To be sure, I have my reservations. A few studies do not make for a radical dismantling of the system. Moreover, there are deep seated impressions I hold about addiction. Having read on the topic and having visited with addicts across the years, I still believe in a hereditary basis – physiological predispositions — to addictive behaviors. At this point, the last thing I want to suggest is anything that approaches (or might even have an air of suggesting) that “it’s okay to eat, drink, and be merry” – so long as we do it in community or with a sense of purpose!
Still, Hari’s presentation is most provocative and compelling: that authentic community – connecting in genuine and meaningful ways (and here, he will point out that social media and texting does not count!) – is a clear channel of healing and salvation. Community is a means of Grace!
It certainly screams for a fuller hearing, further investigation, and deeper consideration.
In some ways, in fact, it argues against some of the things that I’ve taught and preached through the years. In the past, you see, I have clarified that “my being in community is not a condition for our salvation as much as it is an expression of that salvation.” (Here, I admit, my Protestant stripes shine though: “Salvation is by faith alone… in Christ alone!”)
But, here, now, on this side of engaging Hari’s talk, I have to wonder. Maybe community is more than just a place where I express my salvation. Maybe there’s a way that community connects me — connects us — with the Christ of salvation. For who would deny that there — in the place where I discover and embrace real love and acceptance in life… That, there, in that place, I am encountering and accepting Christ into my life.

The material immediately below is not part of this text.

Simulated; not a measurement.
{"material": "amorphous Al₀.₅In₀.₅O₁.₀₉N₀.₂₇ on GaN", "family": "amorphous insulators on GaN and silicon carbide", "design": {"channel": "GaN", "host": "In", "guest": "Al", "share": 0.5, "nitrogen": 0.2}, "what": "one cell of amorphous Al₀.₅In₀.₅O₁.₀₉N₀.₂₇", "formula": "Al26In26N14O57", "method": "Quenched from the melt with the learned potential PET-MAD, which also gave the vibrations, and relaxed with its cell in r²SCAN (our DFT code). The gap with vibrations is from one snapshot, so its difference from the gap at rest is noisy. A gap is at Γ. It passes over one filled level for every 20 anions, and up to as many empty ones that are spread over fewer than ten atoms. The optical permittivity is from r²SCAN in VASP.", "check_against_measurements": {"summary": "Barriers for holes were compared with 18 photoemission values from three groups, mostly of simple oxides on GaN. A change of insulator within one group's values was 0.63 eV off, against 1.03 eV for predicting no change, but among the metal oxides alone it was hardly better than predicting no change. Barriers for electrons failed the same check (1.6 eV off, no better than no change), and oxynitrides, the interface's own dipole and the other properties are unchecked.", "properties": {"barrier for holes": {"bar": "missed, with an error in a change of 0.63 eV, where 0.5 was allowed and predicting no change gives 1.03", "least_change_taken_as_resolved": "0.65 eV"}}, "failed": {"barrier for electrons": "an error in a change of 1.63 eV, against a bar of 0.50 and 1.60 for predicting no change"}}, "known_limit": "Against 12 measured cases on GaN and SiC, ten of this method's conduction edges were within about 0.8 eV, as often high as low. MgO's was about 3 eV too low, and that of an oxide of Al and Ti 1.5 eV too high. So a change in the barrier for electrons between insulators was no better than predicting none.", "caveats": ["By our own rule, a cell is partly crystallised if its cations' strongest Bragg peak is over half a perfect crystal's. Glassy ones have 0.15 to 0.4 of it, and some lie between.", "The hybrid's gaps of these glasses can miss those of real films by about 2 eV either way. Silica's is 9.9 eV against a measured 8.9 (Afanas'ev and Stesmans, 2000), and MgO's barriers on GaN are 2.3 eV for holes and 0.1 for electrons, against a measured 1.2 and 2.8 (Supardan and colleagues, 2019)."], "quench_ps": 13.8, "partly_crystallised": false, "density_g_cm3": 4.911, "optical_permittivity_zz": 3.934, "gap_ev": {"r2scan": 1.482, "hse06": 2.427, "dielectric_dependent_pbe0": 3.189, "dielectric_dependent_pbe0_with_vibrations": 3.267}, "cations": {"Al": {"anions_around": 4.192, "median_bond_angstrom": 1.812}, "In": {"anions_around": 4.731, "median_bond_angstrom": 2.151}}, "largest_force_left_ev_angstrom": 0.049, "structure_from_learned_potential": {"lattice_angstrom": [[11.752, 0.0, 0.0], [0.0, 11.752, 0.0], [0.0, 0.0, 11.752]], "sites_fractional": [["Al", 0.3367, 0.8204, 0.1935], ["Al", 0.2227, 0.0291, 0.8444], ["O", 0.6873, 0.7394, 0.3119], ["Al", 0.6032, 0.6967, 0.5902], ["N", 0.765, 0.1017, 0.565], ["O", 0.4955, 0.1798, 0.378], ["O", 0.7125, 0.8022, 0.5298], ["In", 0.5178, 0.553, 0.9847], ["In", 0.5232, 0.4391, 0.7014], ["O", 0.4391, 0.1411, 0.0173], ["In", 0.6414, 0.7889, 0.8385], ["O", 0.3944, 0.3045, 0.7246], ["Al", 0.3069, 0.4205, 0.4739], ["N", 0.9292, 0.5418, 0.3917], ["N", 0.1438, 0.9066, 0.2366], ["N", 0.2584, 0.2315, 0.1448], ["Al", 0.3504, 0.7116, 0.4777], ["In", 0.4162, 0.311, 0.0842], ["N", 0.7556, 0.9177, 0.8168], ["In", 0.7164, 0.4531, 0.1208], ["O", 0.9364, 0.0931, 0.1893], ["O", 0.3717, 0.5297, 0.7491], ["O", 0.1677, 0.4193, 0.5747], ["O", 0.961, 0.0232, 0.8685], ["In", 0.6056, 0.1013, 0.4991], ["In", 0.0949, 0.5722, 0.4808], ["O", 0.1982, 0.3896, 0.9011], ["O", 0.2718, 0.784, 0.8425], ["Al", 0.5504, 0.5198, 0.4317], ["O", 0.0871, 0.7085, 0.6112], ["O", 0.1339, 0.9302, 0.7582], ["Al", 0.9219, 0.3619, 0.8999], ["Al", 0.6899, 0.8662, 0.3897], ["In", 0.3104, 0.0595, 0.1174], ["O", 0.7972, 0.9563, 0.3531], ["Al", 0.1925, 0.3382, 0.2396], ["O", 0.0947, 0.8394, 0.9905], ["O", 0.918, 0.324, 0.5271], ["Al", 0.8721, 0.0801, 0.3291], ["In", 0.3203, 0.5636, 0.2309], ["O", 0.1751, 0.0498, 0.9944], ["O", 0.1338, 0.92, 0.5141], ["O", 0.8553, 0.6436, 0.6365], ["Al", 0.5813, 0.6751, 0.2272], ["O", 0.07, 0.3309, 0.3245], ["Al", 0.8166, 0.9969, 0.932], ["O", 0.8607, 0.387, 0.1993], ["In", 0.248, 0.4044, 0.7352], ["O", 0.5436, 0.8141, 0.6864], ["O", 0.1551, 0.6138, 0.9401], ["N", 0.5983, 0.3126, 0.1116], ["O", 0.489, 0.6672, 0.5], ["In", 0.7657, 0.9454, 0.6493], ["In", 0.0334, 0.9696, 0.1094], ["O", 0.5613, 0.9417, 0.4147], ["Al", 0.2057, 0.9193, 0.3804], ["O", 0.0247, 0.1203, 0.6312], ["O", 0.7788, 0.203, 0.3164], ["O", 0.5563, 0.9275, 0.9585], ["Al", 0.2282, 0.7584, 0.9805], ["Al", 0.0145, 0.1391, 0.778], ["Al", 0.4911, 0.0514, 0.9108], ["O", 0.4578, 0.4282, 0.5148], ["Al", 0.2218, 0.497, 0.0071], ["O", 0.3106, 0.032, 0.4059], ["In", 0.1621, 0.2372, 0.988], ["Al", 0.0063, 0.626, 0.9259], ["O", 0.5637, 0.4174, 0.8819], ["O", 0.9422, 0.5042, 0.8572], ["In", 0.8056, 0.7222, 0.0581], ["O", 0.9926, 0.0862, 0.4199], ["N", 0.4512, 0.1032, 0.5893], ["O", 0.7082, 0.3859, 0.7021], ["O", 0.9958, 0.2839, 0.0041], ["N", 0.2601, 0.6975, 0.127], ["O", 0.7654, 0.1284, 0.9869], ["N", 0.6571, 0.6155, 0.1032], ["O", 0.9811, 0.7454, 0.8219], ["O", 0.267, 0.2603, 0.4794], ["O", 0.4864, 0.7669, 0.1567], ["In", 0.0946, 0.7358, 0.1889], ["In", 0.6107, 0.2616, 0.2789], ["O", 0.9216, 0.2588, 0.7883], ["In", 0.3874, 0.7001, 0.7501], ["In", 0.0773, 0.2513, 0.487], ["In", 0.8609, 0.2262, 0.1069], ["O", 0.5653, 0.1525, 0.8201], ["O", 0.4144, 0.9634, 0.2139], ["In", 0.0003, 0.506, 0.2189], ["In", 0.7727, 0.5446, 0.7619], ["O", 0.7901, 0.3658, 0.9734], ["O", 0.1479, 0.4407, 0.1307], ["O", 0.3, 0.4102, 0.319], ["O", 0.1323, 0.6051, 0.305], ["O", 0.1563, 0.1664, 0.8157], ["O", 0.9353, 0.8865, 0.6162], ["O", 0.7591, 0.6644, 0.893], ["O", 0.3302, 0.8787, 0.0381], ["O", 0.6043, 0.6108, 0.7199], ["Al", 0.4245, 0.9396, 0.3579], ["Al", 0.3696, 0.157, 0.4642], ["O", 0.6565, 0.4137, 0.3589], ["N", 0.3721, 0.0378, 0.8054], ["In", 0.6459, 0.264, 0.934], ["N", 0.9641, 0.6409, 0.0874], ["Al", 0.0084, 0.0007, 0.5425], ["O", 0.4918, 0.7153, 0.9164], ["Al", 0.4386, 0.1657, 0.7319], ["Al", 0.1724, 0.833, 0.6383], ["In", 0.808, 0.6506, 0.4546], ["Al", 0.029, 0.8829, 0.8628], ["N", 0.3284, 0.812, 0.3585], ["N", 0.3178, 0.7972, 0.6076], ["O", 0.2781, 0.5786, 0.4749], ["O", 0.8669, 0.896, 0.0367], ["O", 0.6675, 0.5719, 0.5132], ["Al", 0.9549, 0.7434, 0.6723], ["N", 0.3709, 0.4839, 0.061], ["In", 0.4147, 0.9384, 0.654], ["O", 0.4955, 0.5731, 0.2966], ["In", 0.8107, 0.2532, 0.6457], ["Al", 0.4694, 0.8264, 0.0193], ["In", 0.8341, 0.3792, 0.3841]]}, "structure_after_r2scan": {"lattice_angstrom": [[11.877, -0.103, -0.103], [-0.103, 11.64, -0.066], [-0.103, -0.066, 11.729]], "sites_fractional": [["Al", 0.3415, 0.8169, 0.1911], ["Al", 0.2227, 0.0339, 0.8425], ["O", 0.687, 0.737, 0.3138], ["Al", 0.6014, 0.6971, 0.5894], ["N", 0.7652, 0.1032, 0.5635], ["O", 0.4964, 0.179, 0.3762], ["O", 0.7105, 0.8026, 0.5318], ["In", 0.5147, 0.5529, 0.984], ["In", 0.5222, 0.4407, 0.7023], ["O", 0.4297, 0.1389, 0.0201], ["In", 0.6411, 0.7899, 0.8374], ["O", 0.3918, 0.3058, 0.7259], ["Al", 0.3061, 0.4202, 0.4764], ["N", 0.9272, 0.5428, 0.3921], ["N", 0.1467, 0.9113, 0.2345], ["N", 0.2565, 0.2304, 0.1485], ["Al", 0.3501, 0.7108, 0.4774], ["In", 0.4139, 0.3103, 0.0841], ["N", 0.7527, 0.9216, 0.814], ["In", 0.7165, 0.4531, 0.1189], ["O", 0.9381, 0.0924, 0.1904], ["O", 0.3732, 0.5301, 0.7511], ["O", 0.1672, 0.4168, 0.5772], ["O", 0.963, 0.0227, 0.8673], ["In", 0.6051, 0.105, 0.5022], ["In", 0.0934, 0.5699, 0.4814], ["O", 0.1976, 0.391, 0.9041], ["O", 0.266, 0.778, 0.8378], ["Al", 0.5498, 0.5157, 0.4311], ["O", 0.0865, 0.7078, 0.6111], ["O", 0.1342, 0.9312, 0.7575], ["Al", 0.921, 0.3618, 0.9015], ["Al", 0.6894, 0.8659, 0.3915], ["In", 0.3036, 0.0561, 0.1224], ["O", 0.7993, 0.9524, 0.3539], ["Al", 0.192, 0.3387, 0.242], ["O", 0.0956, 0.838, 0.9904], ["O", 0.9192, 0.3234, 0.5266], ["Al", 0.873, 0.0779, 0.3283], ["In", 0.3225, 0.564, 0.2324], ["O", 0.1747, 0.0494, 0.9922], ["O", 0.1363, 0.9184, 0.5123], ["O", 0.8554, 0.6411, 0.6357], ["Al", 0.5823, 0.6724, 0.2257], ["O", 0.0716, 0.3342, 0.3265], ["Al", 0.8195, 0.9973, 0.9305], ["O", 0.8592, 0.3877, 0.1996], ["In", 0.2478, 0.4036, 0.7394], ["O", 0.5405, 0.8141, 0.6859], ["O", 0.1513, 0.6133, 0.9411], ["N", 0.5966, 0.3115, 0.1088], ["O", 0.4868, 0.6662, 0.499], ["In", 0.7706, 0.9455, 0.6471], ["In", 0.033, 0.9705, 0.1089], ["O", 0.5632, 0.9419, 0.4143], ["Al", 0.2094, 0.9172, 0.3796], ["O", 0.0278, 0.1198, 0.6307], ["O", 0.7803, 0.2, 0.3119], ["O", 0.5546, 0.931, 0.9599], ["Al", 0.2272, 0.7574, 0.9777], ["Al", 0.0152, 0.14, 0.7771], ["Al", 0.4852, 0.0525, 0.9131], ["O", 0.4568, 0.4276, 0.5167], ["Al", 0.2212, 0.5006, 0.011], ["O", 0.3144, 0.0307, 0.4058], ["In", 0.1593, 0.2389, 0.9916], ["Al", 0.0049, 0.6279, 0.9265], ["O", 0.5653, 0.4192, 0.8811], ["O", 0.9398, 0.5047, 0.8567], ["In", 0.8071, 0.7216, 0.059], ["O", 0.9933, 0.0857, 0.4194], ["N", 0.453, 0.107, 0.5894], ["O", 0.7072, 0.3849, 0.7036], ["O", 0.9946, 0.2845, 0.0064], ["N", 0.2594, 0.6933, 0.1257], ["O", 0.7688, 0.1293, 0.9857], ["N", 0.6571, 0.6157, 0.1015], ["O", 0.9807, 0.7461, 0.8206], ["O", 0.2674, 0.2599, 0.4777], ["O", 0.4871, 0.764, 0.1553], ["In", 0.0978, 0.737, 0.1872], ["In", 0.6126, 0.2557, 0.2749], ["O", 0.9231, 0.2583, 0.7885], ["In", 0.3868, 0.7023, 0.7483], ["In", 0.0772, 0.2528, 0.4887], ["In", 0.862, 0.2257, 0.1094], ["O", 0.5602, 0.1538, 0.8247], ["O", 0.4158, 0.9626, 0.2128], ["In", 0.0006, 0.5059, 0.2204], ["In", 0.7727, 0.5458, 0.7633], ["O", 0.7908, 0.3688, 0.9722], ["O", 0.1492, 0.4422, 0.1336], ["O", 0.3004, 0.4121, 0.3212], ["O", 0.1292, 0.6105, 0.3082], ["O", 0.1559, 0.1703, 0.8163], ["O", 0.9366, 0.8852, 0.6121], ["O", 0.7601, 0.6688, 0.893], ["O", 0.3317, 0.8737, 0.0362], ["O", 0.6069, 0.6129, 0.7197], ["Al", 0.4266, 0.9402, 0.3573], ["Al", 0.3719, 0.1601, 0.463], ["O", 0.6555, 0.4082, 0.3622], ["N", 0.3694, 0.0381, 0.8029], ["In", 0.6479, 0.2654, 0.933], ["N", 0.964, 0.641, 0.0877], ["Al", 0.0129, 0.9988, 0.5402], ["O", 0.4916, 0.7158, 0.9147], ["Al", 0.437, 0.1677, 0.733], ["Al", 0.1747, 0.832, 0.6395], ["In", 0.806, 0.6493, 0.4558], ["Al", 0.0328, 0.8839, 0.862], ["N", 0.3305, 0.8097, 0.3559], ["N", 0.3175, 0.7981, 0.6059], ["O", 0.2758, 0.5772, 0.4775], ["O", 0.8684, 0.8975, 0.037], ["O", 0.665, 0.5725, 0.513], ["Al", 0.9563, 0.7423, 0.6704], ["N", 0.3707, 0.4842, 0.062], ["In", 0.4167, 0.9404, 0.6512], ["O", 0.4978, 0.569, 0.295], ["In", 0.8117, 0.2565, 0.6455], ["Al", 0.4706, 0.8267, 0.0187], ["In", 0.8332, 0.3784, 0.3842]]}, "run_times": ["r²SCAN and HSE06 on the channel's crystal in our DFT code (4 atoms): 11 s on 16 vCPUs (Intel Xeon).", "melt, quench and vibrations of the glass with PET-MAD, 6 runs (123 atoms): 1,478 to 2,687 s each on 4 vCPUs (AMD EPYC, Intel Xeon).", "r²SCAN relaxation of the glass in our DFT code, 6 runs (123 atoms): 149 to 577 s each on 16 vCPUs (Intel Xeon).", "levels of the glass in our DFT code, once with HSE06 and twice with dielectric-dependent PBE0, 6 runs (123 atoms): 332 to 1,679 s each on 16 vCPUs (Intel Xeon).", "melt and quench of the insulator on the channel with PET-MAD, 10 runs (304 atoms): 1,316 to 3,670 s each on 16 vCPUs (AMD EPYC).", "r²SCAN relaxation of the stack in our DFT code, 10 runs (394 atoms): 278 to 1,284 s each on 16 vCPUs (Intel Xeon)."]}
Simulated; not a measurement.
{"molecule": "InMe2(SiH3)", "what": "The cross section and rate for the ionisation of dimethyl(silyl)indium by electrons, with its polarisability, in the gas", "formula": "C2H9InSi", "ligands": {"Me": "methyl", "SiH3": "silyl"}, "about": "Each species is calculated as one molecule in vacuum, in its lowest form found. Molecules are chosen to fill series, and some have never been made.", "series": ["The ions of MMe2(SiH3), in the gas", "The ions of InMe2X, in the gas", "The ions of InMeₙ(SiH3), in the gas", "The ions of InMe₃₋ₙ(SiH3)ₙ, in the gas"], "method": {"structure": "The lowest form found of the neutral, a singlet, from starts that the learned potential OrbMol-v2 proposed. It was relaxed in ωB97X-D3(BJ), in PySCF.", "cross_section": "The binary-encounter-Bethe (BEB) model of Kim and Rudd (Phys. Rev. A 50, 3954), a formula with no fitted constant, on the binding and kinetic energies of Hartree–Fock orbitals from PySCF 2.15.1. Those are in def2-TZVP. The highest level is moved to ωB97M-V's vertical ionisation energy, and the others keep Hartree–Fock's, which are often too deep. The rates depend strongly on those levels, so they're rougher than the peak. It's the total over all the ions that a collision gives, but leaves out excitation followed by autoionisation. Atoms beyond Ne have that basis uncontracted, and SBKJC core potentials, after Huo and Kim (Chem. Phys. Lett. 319, 576). Ionisation from those cores is left out.", "dipole_and_polarisability": "ωB97M-V without its VV10 term, in PySCF, with all electrons in x2c-TZVPPall and diffuse functions. The polarisability is the electronic part alone, from the dipole in small static fields."}, "checks_against_measurements": ["On 21 measured peak cross sections of main-group molecules (organics, etchants and a few radicals), BEB is off by a mean of 1.41 Å² (15.7%), which passes the limit of 20% that was set beforehand, as do its trends. It had no case like this one, so this counts as unchecked.", "The rates, and the cross sections away from the peak, aren't checked.", "On 16 measured polarisabilities (of hydrides, halides, three metallocenes and OsO4), ωB97M-V is off by a mean of 0.31 Å³ (3.6%), which passes the limit of 6% that was set beforehand, as do its trends. It had no case like this one, so this counts as unchecked."], "vertical_ionisation_energy_eV": {"ωB97M-V": 8.86, "PBE0-D3(BJ)": 8.65, "r²SCAN-D4": 8.54, "B2GP-PLYP-D3(BJ)": 8.76, "CCSD(T)": 8.87}, "Hartree–Fock_orbitals_[binding_eV,kinetic_eV,electrons]": [[9.2, 21.7, 2, "moved to the ionisation energy"], [9.9, 30.9, 2], [12.8, 14.4, 4], [13.6, 21.5, 2], [14.6, 25.4, 8], [19.2, 9.6, 2], [24.5, 40.2, 4], [27.6, 118.3, 10], [96.9, 89.6, 6], [144.2, 59.7, 2], [304.8, 436.0, 4]], "BEB_cross_section_Å²": {"10 eV": 0.267, "12 eV": 0.992, "15 eV": 2.59, "20 eV": 6.13, "30 eV": 10.7, "50 eV": 14.2, "70 eV": 14.7, "100 eV": 14.1, "200 eV": 11.0, "500 eV": 6.45, "1000 eV": 3.92}, "its_peak": {"eV": 68, "Å²": 14.7}, "BEB_rate_coefficient_for_Maxwellian_electrons_m³_per_s": {"kT = 2 eV": {"value": 5.2e-16, "with_the_methods'_highest_and_lowest_ionisation_energies": [5.2e-16, 6e-16]}, "kT = 3 eV": {"value": 3.8e-15, "with_the_methods'_highest_and_lowest_ionisation_energies": [3.8e-15, 4.1e-15]}, "kT = 5 eV": {"value": 2.3e-14, "with_the_methods'_highest_and_lowest_ionisation_energies": [2.3e-14, 2.4e-14]}, "kT = 10 eV": {"value": 1.1e-13, "with_the_methods'_highest_and_lowest_ionisation_energies": [1.1e-13, 1.1e-13]}}, "in_ωB97M-V": {"dipole_moment_D": 0.94, "mean_polarisability_Å³": 14.7}, "atoms_in_ωB97X-D3(BJ)_Å": "In 0.000 0.000 0.000; C 0.483 -1.015 -1.835; H -0.342 -0.925 -2.559; H 1.370 -0.542 -2.290; H 0.708 -2.080 -1.683; C -0.999 1.898 -0.160; H -0.443 2.564 -0.840; H -1.113 2.402 0.810; H -2.001 1.755 -0.597; Si 0.611 -1.042 2.244; H 0.318 -0.161 3.410; H 2.062 -1.384 2.305; H -0.139 -2.315 2.456", "run_times": ["ωB97X-D3(BJ) relaxations of a neutral species, with its vibrations, and its single points in four functionals and with spin–orbit coupling, and its ions at that structure, its Hartree–Fock orbitals and its dipole in small fields, in PySCF (13 atoms): 508 s on 4 vCPUs (Intel Xeon)."]}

And here, I will give Johann the last word:
I think the core of that message — you’re not alone, we love you — has to be at every level of how we respond to addicts, socially, politically and individually. For 100 years now, we’ve been singing war songs about addicts when, all along, we should have been singing love songs to them. [Why?] Because the opposite of addiction is not sobriety. The opposite of addiction is connection.